Let’s face it. At this point, if you’re not somehow plugged into Twitter, you’re either asleep at the wheel, in complete denial, or my mother. For most people, the allure of real time news, spicy celebrity gossip, and an endless flow of whimsical trivialities from the Twitter pipe is simply irresistible. For marketers, however, Twitter is not all fun and games – especially when dollars, customer relationships, and brand credibility are on the line.

The month of August has been a rough one for Twitter, replete with major outages, security issues, and intermittent downtime. With the rocky road has been troubling to folks at Twitter, it has also spread serious waves throughout the Twitter ecosystem, inevitably impacting the numerous entities who rely on the resource on a regular basis. Close to home, the compete.com team experienced some of this pain during the heat of a Datanugget Friday session on August 7th (For those unfamiliar with Compete Datanugget Fridays, the idea is “Tweet us a domain and we’ll tweet you back a tasty datanugget for that site”). With nugget requests from our followers steadily flowing in, suddenly things screeched to a halt. Twitter outage straight up killed our Datanugget Frida¬¬¬y and all those positive brand interactions.

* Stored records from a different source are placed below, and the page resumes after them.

DFT results

We ran DFT-PBE on ordered Sn0.5Ge0.5 (space group Pmma) (+1.5% shear strain between [100] and [010]) (remark: doubtful) and found that its density of states within about 0.2 eV of the Fermi level is 0.115 states/eV per atom.
We ran DFT-r2SCAN on Ca2Hg3Ge (space group R-3m) (remark: doubtful: the k-mesh, or the interpolation on it, may be too coarse) and found that its density of states within about 0.2 eV of the Fermi level is 0.423 states/eV per atom.
When Pb2Si3C2Ge3 (space group R3m) is calculated with SCAN, the density of states within about 0.2 eV of the Fermi level is 0.185 states/eV per atom.
We ran revPBE on InBeAs (space group P63/mmc) (on the lattice of LiBeAs) and found that its density of states within about 0.2 eV of the Fermi level is 0.343 states/eV per atom.
We ran r²SCAN+rVV10 on Ti2CN (space group R-3m) (at 2.5 GPa) and found that its density of states within about 0.2 eV of the Fermi level is 0.314 states/eV per atom and its mean Fermi velocity is 6.332 10⁵ m/s.
When ordered Hf0.5Zr0.5N (space group P-6m2) (-2.4% biaxial strain in the (0001) plane) is calculated with rSCAN, the density of states within about 0.2 eV of the Fermi level is 0.270 states/eV per atom.
We ran DFT-r2SCAN on ThCr2Si2-type LaPd2As2 (+3% biaxial strain in the (001) plane) and found that its density of states within about 0.2 eV of the Fermi level is 0.312 states/eV per atom, its energy relative to the unstrained cell is 12.55 meV/atom and its mean in-plane stress, positive in tension is 3.301 GPa.
We ran vdW-DF-cx on TiNbN2 (space group C2/m) (-0.75% uniaxial strain along [010]) and found that its density of states within about 0.2 eV of the Fermi level is 0.421 states/eV per atom.
When ordered CdTe0.75Se0.25 (space group R3m) is calculated with DFT-PBE, the density of states within about 0.2 eV of the Fermi level is 0.387 states/eV per atom.
When PtTe (space group P63/mmc) (at 1 GPa) is calculated with DFT-r2SCAN, the density of states within about 0.2 eV of the Fermi level is 0.506 states/eV per atom and the mean Fermi velocity is 6.996 10⁵ m/s.
We ran DFT-PBE on Fe2Pt3Ni3 (space group Cmmm) (-3% uniaxial strain along [010]) and found that its density of states within about 0.2 eV of the Fermi level is 0.842 states/eV per atom, its spin polarisation near the Fermi level is -55.26 %, its largest spin moment on one atom is 3.099 μB, its energy relative to the unstrained cell is 6.919 meV/atom and its uniaxial stress, positive in tension is -5.370 GPa.
When TaNi3Cu3Ga (space group Pmmm) (at 8 GPa) is calculated with optB88-vdW, the density of states within about 0.2 eV of the Fermi level is 0.957 states/eV per atom.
DFT results

We ran r²SCAN on ZnB2SiO6 [R-3] and found that its theoretical lowest direct band-gap energy E_dir is 6.090 eV.
When ZrS2Br2 [C2/m] is calculated with r2SCAN+D3(BJ) (remark: doubtful), the average electron effective mass is 1.85 mₑ.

Computed values

Crystal	Symmetry	System	Theory	Remark	Result	observed
Al3In2As5	I-4m2	pressure: 2 GPa	PBEsol	-	lowest optical phonon at the zone centre (negative if imaginary) 45.28 cm⁻¹	-
CsRbSe	P4/nmm	-	HSE06	-	formation energy -1.07 eV per atom	-
Pt3Rh	Pm-3m	-	HSE06	-	calculated band gap 0.00 eV	-
Ti2ZrSSe5	P3m1	-	r2SCAN+D3(BJ)	-	density 5.017 g/cm³; mean distance to the nearest neighbour 2.568 Å; lattice constant a 3.605 Å; lattice constant c 18.05 Å; mean distance from the Ti site to its 6 nearest neighbours 2.538 Å	-
AgNa2Au	I-4m2	-	BEEF-vdW	-	density of states within about 0.4 eV of the Fermi level 0.289 states/eV per atom	-
K2LaAgI6	P-3m1	-	HSE06	-	electron effective mass 0.68 electron masses	-
Ag2CdPt	P-6m2	-	LDA	-	volume 16.2 Å³ per atom	-
AsPO2F6	P-1	pressure: 8 GPa	HSE06+D3(BJ)	without LO-TO splitting	highest zone-center phonon 1242 cm⁻¹	-
Cd2SeS	P-4m2	1/1 SL	PET-OMat-S (machine-learned potential)	-	mean lattice thermal conductivity at 300 K 11.20 W/(m K); lattice thermal conductivity across the c axis at 300 K 11.28 W/(m K); lattice thermal conductivity along the c axis at 300 K 11.02 W/(m K); mean lattice thermal conductivity at 300 K with a single isotope of each element 11.56 W/(m K)	-
GaRhHf2	P4/mmm	-	PET-OMAD-S (machine-learned potential)	-	elastic constant C11 161.1 GPa; elastic constant C12 161.9 GPa; elastic constant C13 115.6 GPa; elastic constant C33 182.1 GPa; elastic constant C44 37.44 GPa	-
CsLuS2O8	P-3m1	-	LDA	-	volume 16.8 Å³ per atom	-
Heusler Fe2MnSi	-	[110], [001] shear strain component = +1.2%	HSE06	doubtful: the cells may be in different spin or electronic states, so their differences needn't come from the stated change; without LO-TO splitting	highest zone-center phonon 450 cm⁻¹	-
Zn5S3SeTe	R3m	-	r2SCANh+SOC	-	calculated band gap 1.01 eV	-
Al5InP4As2	P3m1	in the InAl5P4Sb2 lattice	r2SCAN	without LO-TO splitting	highest zone-center phonon 430 cm⁻¹	-
V2O5	Pmmn	in the Ta2O5 lattice	TASK	-	calculated band gap 1.36 eV	unstrained V2O5 (Pmmn): band gap = 2.2 eV (indirect)
NbTaC	Fmmm	-	HISS+SOC	-	calculated band gap 0.00 eV	-
NaCl-type CdSe	-	(110) plane strained biaxially by -1.2%	HSE06	doubtful	calculated smallest direct gap 1.756 eV	unstrained CdSe (P63mc): band gap = 1.7 eV (300 K)
AlRu3Sc2	Cmmm	-	PBEsol	-	lowest optical phonon at the zone centre (negative if imaginary) 107.4 cm⁻¹; electron-phonon coupling constant λ 0.443; electrons' mean free path at 300 K 6.590 nm	-
Ga6InP7	R3m	(0001) plane strained biaxially by -2%	PBEsol	-	energy relative to the unstrained cell 9.882 meV/atom; mean in-plane stress, positive in tension -3.916 GPa	-
TaNbMoSi6	P2	-	AM05	-	formation energy -0.64 eV per atom	-
B5N4As	I-4	in the B5N4P lattice	HSE06	-	calculated band gap 4.22 eV	-
Ti2HfS3	P-62c	-	HSE06	-	volume 15.4 Å³ per atom	-
YLaRb2Te4	P2/m	-	PBEsol	-	formation energy -1.42 eV per atom	-
In7P2As5	R3m	-	r2SCAN	doubtful: the gap is so narrow that the bands may be inverted	hole mass (harmonic mean over directions) 0.062 m_e	-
First-principles data

1. Fe2PtPdNi2(101) (space group #123), slab thickness = 7.7 Å: HSE12s (remark: doubtful: it includes the strain energy of another functional's geometry) surface energy per unit area 1.73 J/m2
2. LaPd4Sn6(001) (space group #121), slab thickness = 15.0 Å: HSE (remark: doubtful: it includes the strain energy of another functional's geometry) surface energy per unit area 0.56 J/m2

Using Daily metrics from Compete PRO, I took a look at the August outages to understand how they impacted the biggest sites directly dependent upon Twitter. Checking out Daily Reach for Twitter’s own status page, status.twitter.com, we’re able to easily identify the specific dates when Twitter was down by traffic to the page, as people sought answers and updates on August 6-7 and again on August 11th.

So with Twitter down and out, which sites took the fall? The Daily Attention data below show that time spent on popular sites twitpic.com, bit.ly, ow.ly on these days was way down from normal levels.

If you’re a marketer married to Twitter, or a site that feeds off the service, how do you avoid getting dragged into the mire? It’s sort of like learning to live without electricity for a little while. No perfect solution right now, but fire up the generator and get creative with some other channels. If all else fails, light some candles, grab a blanket, and wait for the lights to go back on.